Categorial grammars with unique category assignment
Maxim Vishnikin, Alexander Okhotin
TL;DR
The paper studies categorial grammars with unique category assignment, showing that restricting each symbol to a single category does not limit context-free expressivity because every context-free language $L\subseteq\Sigma^+$ can be encoded homomorphically: there exists an alphabet $\Omega$ and a homomorphism $h: \Sigma \to \Omega^+$ such that $w\in L$ iff $h(w)$ lies in a language defined by a unique-category grammar $G$ with a target $S$. The construction introduces intricate encodings (e.g., $z_{A,B}$, $u_{A,B}$, $y_{t,B}$, $w_{A_1,...,A_n}$) and a $\phi$-encoding with $\phi(p)=p/p$, then wraps encodings with sentinel symbols to prevent cross-contamination, enabling the simulation of multiple syntactic roles. Using these tools, the authors show how to map each terminal $a$ in a Greibach-normal-form CFG to a string $h(a)$ that encodes all rules involving $a$, and prove the main lemma: a word $y$ is in the language defined by the CFG for nonterminal $X$ iff $h(y)$ reduces to $\phi(X)$. Consequently, Greibach’s hardest-language theorem admits a hardest language definable by a unique-category grammar, and the framework even yields inherently ambiguous languages within this class.
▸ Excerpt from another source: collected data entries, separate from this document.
Calculated properties

hexagonal YPdAl, (10-10) surface, 12.4 Å slab by DFT-PBE => surface energy γ 1.4 J m⁻²
Mg2Hg3ZnTe6 in Cm, monoclinic by DFT (LDA) => density ρ 6.402 g/cm³, mean nearest-neighbor separation 2.700 Å, unit-cell edge length a 7.752 Å, lattice parameter b 13.44 Å, cell parameter along the c axis 7.375 Å, ∠(a, c) of the conventional cell 90.09 degrees
α-elemental tantalum, (001) surface, 5.0 Å slab by SevenNet-0 (machine-learned potential) => surface energy γ 2.5 J m⁻² [observed: Ta (bcc, Im-3m): mean surface energy 2.9 J/m² (value for 0 K)]
tetragonal BiOCl in P4/nmm, sheet, 2 layers by HSE06@PBE => theoretical band gap 3.7 eV [observed: bulk BiOCl (P4/nmm): band gap 3.29 eV (powder, optical absorption edge)]
Ga4As3Sb in Cm, (010) surface, 6.1 Å film by DFT-PBEsol => mean nearest-neighbor separation 2.472 Å, vertical distance between the film's topmost and bottommost nuclei 4.829 Å, closest atom–atom distance 2.421 Å
SiCO4 in C2221, orthorhombic, (110) surface, 4.5 Å slab by DFT-r2SCAN => theoretical band gap 7.1 eV
MnSb4 in P-1 by DFT-r2SCAN => theoretical band gap 0.0 eV
In2AlBAs4 in Pmm2 by DFT-r2SCAN => unit-cell edge length a 3.968 Å, lattice parameter b 7.971 Å, cell parameter along the c axis 5.793 Å, density ρ 5.140 g/cm³, mean nearest-neighbor separation 2.333 Å, average nearest-neighbor distance for arsenic atoms 2.235 Å
B3As2N in Cmc21, orthorhombic by WC (remark: doubtful: it includes the strain energy of another functional's geometry) => ΔE_mix vs. P63mc BAs and P63mc BN 325.5 meV per atom
Rh (elemental rhodium) in Fm-3m, cubic, Au_{Rh}, sublattice concentration 1/27 by DFT-PBE => near-Fermi-level density of states (DOS, window half-width ≈ 0.4 eV) 1.346 states/eV per atom
Ag3AsS4 in Pmn21 by DFT-r2SCAN (remark: doubtful: it includes the strain energy of another functional's geometry) => E_f -0.2 eV per atom
β-Ga2O3 in C2/m, (100) surface, 11.8 Å film by PBE+D3(BJ) => electron affinity 4.5 eV [observed: electron affinity 4 eV (single crystal, (100) face, photoemission spectroscopy)]
HfN (hafnium(III) nitride) in P63mc, hexagonal, (11-20) surface, 3.5 Å slab by DFT-PBEsol => surface energy γ 1.1 J m⁻²
ZrCuSiAs in P4/nmm, tetragonal by optB88-vdW => near-Fermi-level density of states (DOS, window half-width ≈ 0.2 eV) 0.175 states/eV per atom
InGaS3 in R3c, rhombohedral, (11-20) surface, 12.7 Å slab by HSE06@PBE => valence band maximum below the vacuum level 7.3 eV
CoCu in C2/m, monoclinic, (100) surface, 14.4 Å slab by DFT-PBE => total magnetic moment per atom 0.8 μB/atom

The results invite further exploration of the unique-category restriction in other categorial formalisms and raise questions about the boundaries of unambiguous vs. inherently ambiguous parses in this setting.
Abstract
A categorial grammar assigns one of several syntactic categories to each symbol of the alphabet, and the category of a string is then deduced from the categories assigned to its symbols using two simple reduction rules. This paper investigates a special class of categorial grammars, in which only one category is assigned to each symbol, thus eliminating ambiguity on the lexical level (in linguistic terms, a unique part of speech is assigned to each word). While unrestricted categorial grammars are equivalent to the context-free grammars, the proposed subclass initially appears weak, as it cannot define even some regular languages. It is proved in the paper that it is actually powerful enough to define a homomorphic encoding of every context-free language, in the sense that for every context-free language $L$ over an alphabet $Σ$ there is a language $L'$ over some alphabet $Ω$ defined by categorial grammar with unique category assignment and a homomorphism $h \colon Σ\to Ω^+$, such that a string $w$ is in $L$ if and only if $h(w)$ is in $L'$. In particular, in Greibach's hardest context-free language theorem, it is sufficient to use a hardest language defined by a categorial grammar with unique category assignment.